Fatal park stabbing attack called unprovoked 

Richard Ray stabbed fellow transient Adam Noyes in the heart during an "unprovoked" killing in Golden Gate Park last weekend, a prosecutor said during an arraignment hearing Thursday.

The 65-year-old Ray told police he was defending himself when he killed 25-year-old Noyes after a bloody brawl that has rattled the nerves of park-goers and prompted enhanced police patrols.

Police arrested Ray around 9:40 p.m. Sunday after he reportedly flagged down a passing car near John F. Kennedy and Conservatory drives to report what had happened.

Prosecutor Braden Woods said Thursday that Noyes was found with defensive wounds to his hands, and that Ray was carrying a bloody, 5-inch knife.

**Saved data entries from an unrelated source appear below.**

DFT results

| compound | theory | valence band discontinuity ΔEv (positive if higher in the film) [eV] | conduction band discontinuity ΔEc (positive if higher in the film) [eV] |
|---|---|---|---|
| Pnma PbBr2(001) on P4mm BaTiO3(100) | r²SCAN+rVV10 with HSE06 band edges | 0.650 | 0.878 |
| Ca₄Bi₂O(001)/Bi₂Al₄O₉(100) junction, fit 2 | r²SCAN+rVV10 with HSE06 band edges | 3.54 | 0.601 |
| Rb₂TeCl₆(110)/InP(110) junction | r²SCAN+rVV10 with HSE06 band edges | -1.82 | -0.127 |
| R-3 TiNb3O6(11-20) on P-3m1 La2O3(0001) | r²SCAN+rVV10 with HSE06 band edges | 2.43 | -1.50 |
Computed values

Compound; Space group; System; Theory; Remark; Result
ZnMgO2; Cmmm; -; r2SCAN meta-GGA; -; bulk elastic modulus 126 GPa
NiPS3; C2/m; neutral S-on-Ni antisite defect, 30-atom cell; vdW-DF2; -; "total magnetization of the cell 2 μB; maximum site-projected spin moment 1.190 μB"
Sn2GeN4; I-42d; -; MACE-MPA-0 (machine-learned potential); doubtful: the cell and its end members may not have kept one structure; energy of mixing ΔE_mix (reference states: Sn3N4 and Ge3N4, both in space group I-43d) -22.85 meV atom⁻¹
Al4InP3As2; Cm; -; PET-OMat-S (machine-learned potential); -; "modulus of rigidity (Hill average) 40.01 GPa; Hill Young's modulus E_H 101.1 GPa; ν (Hill average) 0.263; empirically predicted hardness H_V 6.042 GPa; aggregate compressional wave velocity V_P 6.061 km s⁻¹; transverse acoustic velocity v_T in polycrystalline form 3.438 km s⁻¹"
GeSc2Se2Te2 (100) surface; Imm2; 8.4 Å film; optB88-vdW; -; calculated E_gap 0.49 eV
ZnCdS2 (11-20) surface; P3m1; 7.9 Å film; DFT (PBEsol); -; calculated E_gap 2.15 eV
rhombohedral Bi2Se3; R-3m; atomically thin sheet, 3 layers; PBEsol+D3(BJ); -; ionization potential 5.54 eV
AlGaS3 (010) surface; Cm; 3.6 Å film; PBE+D3(BJ); -; ionization potential 5.37 eV
Al2CO; Ima2; (010) surface, 7.8 Å film; PBEsol+D3(BJ); -; ionization potential 4.22 eV
C49-TiSi2 (100) surface; -; 7.1 Å film; RPBE; doubtful: it includes the strain energy of another functional's geometry; specific surface energy 1.81 J/m²
AuBe5-type ZrNi5; F-43m; Nb substituting for Zr, 1 in 4; DFT (PBE); doubtful; "electronic density of states near the Fermi level (within about 0.4 eV) 1.099 states/eV per atom; spin polarization ratio near the Fermi energy -2.52 %; total magnetization of the cell 0.278 μB"
ZnMg2O3; P-3m1; -; DFT (PBEsol); -; mean atomic volume 9.5 A^3/atom
MoWP2As2; Cm; Te-on-As substitution (5-fold site), 8.33% Te; r2SCAN meta-GGA; -; "unit cell dimension a 11.52 angstrom; lattice parameter b 3.234 angstrom; c lattice constant 5.202 angstrom; ⟨d_NN⟩ (dopant site, 5-fold coordination) 2.636 angstrom; volumetric strain based on volume per atom 1.331 %"
WNbSe3Te; P3m1; Bi-on-Te substitution, 11.1% Bi; rVV10; -; "unit cell dimension a 3.454 angstrom; c lattice constant 13.57 angstrom; ⟨d_NN⟩ (dopant site, 3-fold coordination) 3.091 angstrom; volumetric strain based on volume per atom -0.232 %"
L12 MnNi3 (111) surface; Pm-3m; 8.1 Å film; revPBE; -; "electronic density of states near the Fermi level (within about 0.2 eV) 1.164 states/eV per atom; spin polarization ratio near the Fermi energy -11.01 %; maximum site-projected spin moment 3.439 μB"
Sc2Ge2Se2S3; P3m1; -; DFT-LDA; -; heat of formation -1.16 eV per atom
ThCo2As2; -; (100) film, about 8 Å thick (on the ordered crystal's own axes), with Ru for the outermost Co; r2SCAN meta-GGA; doubtful; electron work function 3.94 eV
Zr3HfO8; Immm; vanadium-on-Zr substitution (site 1 of 2), 1 in 6; DFT (PBEsol); -; "total magnetization of the cell 1 μB; maximum site-projected spin moment 0.985 μB"
LaSi2TaO8; I-4m2; -; r2SCAN meta-GGA; doubtful: it includes the strain energy of another functional's geometry; heat of formation -3.12 eV per atom
Ta3Ge5Si; C2; -; PET-OMAD-S (machine-learned potential); -; heat of formation -0.36 eV per atom
half-Heusler FeTaSb; -; -; WC; doubtful: it includes the strain energy of another functional's geometry; heat of formation -0.36 eV per atom
SnGe7C4; Cm; Ga substituting for C (site 2 of 4), 8.33% Ga; DFT (PBEsol); -; electronic density of states near the Fermi level (within about 0.4 eV) 0.127 states/eV per atom
orthorhombic ZnSb (010) surface; Pbca; 7.7 Å film; DFT (PBEsol); -; specific surface energy 0.44 J/m²
NbWTe4; P-6m2; neutral Te-on-Nb antisite, 24-atom cell, from the pure elements; MACE-MPA-0 (machine-learned potential); doubtful: it includes the strain energy of another functional's geometry; formation enthalpy 2.95 eV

Computed values

* CSe2 (carbon diselenide) (Cmce), at 4.5 GPa: PET-OMAD-S+D3(BJ) (machine-learned potential) (remark: doubtful: it relaxed to a cell whose proportions differ from the given one's by over 8%) volume per atom 19.6 Å³/atom
* AuBiOTe (Cmme), at 4.5 GPa: PBEsol+D3(BJ) volume per atom 19.5 Å³/atom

Woods also said Ray has anger-management problems, having had several prior contacts with police for trying to break into his ex-wife’s home. The judge ordered Ray to stay away from his ex-wife, who’s a potential character witness in the case, Woods said.

Ray’s attorney, public defender Rebecca Young, said police reported the defendant was cut on the head during the brawl and that Noyes was found with an open pocketknife in his pants.

Young said Woods’ charge that her client has anger-management problems was a ploy to get the public and judge to cast early doubt on the self-defense argument in the high-profile case.

"If this is going to be the tactic of the district attorney, we may have to ask for a gag order," Young told The Examiner.

The case is one of two high-profile attacks that raised yet another red flag regarding years of concern involving the homeless in Golden Gate Park.

Holland and Noyes were park regulars, police said.

The stabbing took place four days after a pit bull attacked three people near John F. Kennedy and Crossover drives. The dog is believed to have lived in homeless encampments in the park and been used for breeding.